How to start a story – questions and answers

Useful tips on how to start a story.
Useful tips on how to start a story.

One way to start a story quickly is to know your characters.

In his chapter titled, Developing your Character – Defining Trait, in The Dramatic Writer’s Companion, Will Dunne explains that one way to do this is to interrogate your characters off the bat. Sit your characters down in your mind’s eye and ask them a series of telling questions.

Ask the character: What makes you truly angry? Then follow it up with: Can you trace this anger to a past incident, perhaps in your childhood?

Continue with: What do you fear the most? Can you think of when you first felt it?

Balance it with a more positive emotion: Who/what do you love deeply and irresistibly? What would you do to have that love returned, or, if an object, acquired?

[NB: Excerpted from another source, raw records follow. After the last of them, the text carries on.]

ZnAl2Te4 (Pmn21, No. 31), carriers: holes / HSE06 with spin-orbit coupling where it matters, at 300 K / HSE06 hole DOS mass: 0.54 mₑ
MgIn4Sn2Te5I4 (P3m1, No. 156) / r2SCAN+rVV10 / formation energy: -0.57 eV atom⁻¹
Ti8C7 (P-1) / r2SCAN meta-GGA / calculated energy gap: 0.00 eV
HgSn9Se18 (R3m) / r2SCAN+rVV10 / ρ: 5.51 g cm⁻³ / atomisation energy per atom: 3.26 eV atom⁻¹
SrPbSe2 (Fd-3m) / HSEsol / magnetization M: 0.00 Bohr magnetons per atom
TiTaAuN (0001) surface (P-3m1, No. 164) / r2SCAN meta-GGA (remark: on (0001), O next to Au, H to Au and Ti) / final-state energy for H2O dissociation onto adjacent sites (r2SCAN): 0.91 eV
Ca2HfZr2C3O2 (I4/mmm, No. 139) / r2SCAN meta-GGA / formation energy: -1.81 eV atom⁻¹
Pd4AgHg3 (110) surface (Cmmm, No. 65) / r2SCAN meta-GGA / surface energy σ: 0.98 J/m^2
Lu4Sc11O21 (112) surface (P-1, No. 2) / DFT (PBEsol) / surface energy σ: 1.27 J/m^2
YVO3 (Pnma), (112) surface / r2SCAN meta-GGA / surface energy σ: 1.46 J/m^2
Mg2As2O7 (31-1) surface (C2, No. 5) / r2SCAN meta-GGA (remark: may be polar) / surface energy σ: 1.03 J/m^2
Cu6TeS2 (Fd-3m, No. 227) / r2SCAN+rVV10 / magnetization M: 0.00 Bohr magnetons per atom
Co8Ru8InAl15 (P4/nmm, No. 129) / r2SCAN meta-GGA / highest magnetic moment on any atom: 1.02 Bohr magnetons / spontaneous magnetization: 0.00 T / absolute value of the spin polarization at EF: 0.00 % / energy by which FM order is favored over the best competing order: -15.8 meV per magnetic atom
tetragonal LaVO4 / G0W0 with spin-orbit coupling / calculated energy gap: 5.22 eV [experimental value: LaVO4 (monoclinic monazite, P21/c): band gap 3.5 eV (powder)]
KLiMgSiTe4 (I-4, No. 82) / HSE06 hybrid DFT / calculated energy gap: 2.14 eV
Hg3(BF4)2F4 (R-3, No. 148) / HSE06+D3 / calculated energy gap: 3.72 eV
Ni3Ga2GeSi3 (P3m1, No. 156) / r2SCAN meta-GGA / formation energy: -0.30 eV atom⁻¹
CaBi2O6 (P-31m), (0001) surface / HSE06, as a correction to r2SCAN+rVV10 / HSE06 ionization potential: 7.26 eV / E_vac − E_CBM (HSE06, most stable face): 4.60 eV
Ag3VO4 (C2/c, No. 15) / HSE06 hybrid DFT / calculated minimum vertical gap between the valence and conduction bands: 2.42 eV
GdBi11Ge12Te36 (P3) / r2SCAN+rVV10 / K0: 25 GPa
NaLi11Cu6Sn5Ge (P3m1, No. 156) / r2SCAN meta-GGA / K0: 55 GPa
Pb2WO5 (C2/m) / HSE06 hybrid DFT / calculated energy gap: 3.99 eV [experimental value: optical gap 3.9 eV (at an unstated temperature, by ultraviolet and visible reflectance, on a powder)]
Pd4Pt2SnSi2 (Pm) / r2SCAN meta-GGA (remark: with spin-orbit coupling) / E_hull (compound itself excluded from the hull): 32 meV per atom
Ni4MnRe2As4TeO26 (P-1, No. 2) / r2SCAN+U+rVV10 / shear modulus G: 61 GPa / elastic modulus: 153 GPa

“Start a story by interrogating your characters as a first step. Ask the character(s) questions related to strong emotions. Use the answers you receive to fashion characters and story beats.”

Having gotten answers to these questions ask yourself: How do these emotions manifest in a dominant trait in the character? Does the trait originate from a physical ‘wound’—such as a limp or a speech defect? A sociological wound arising from a character having being demeaned or ridiculed because of her poverty or social standing? A psychological wound stemming from child-abuse or the like?

Lastly, try to project the dominant trait onto the story’s outer journey—the plot. Is the persuit of the goal the character’s attempt to heal the wound?

This process might not seem like much, but in truth, it forms the basis of good story preparation. Give it a try.

Summary

A quick way to start a story is to interrogate your characters in a way that reveals three key emotions—anger, fear, and love.

Follow this link to my YouTube video on improving your minor scenes!

One thought on “How to start a story – questions and answers

  1. Dylan

    Hi Stavros

    Great advice about how to better understand your characters. This seems like an organic method to figure out who characters are in terms of their motivations and wounds.

    The weekly videos are also very informative and the presentation of the ideas makes them enjoyable to watch.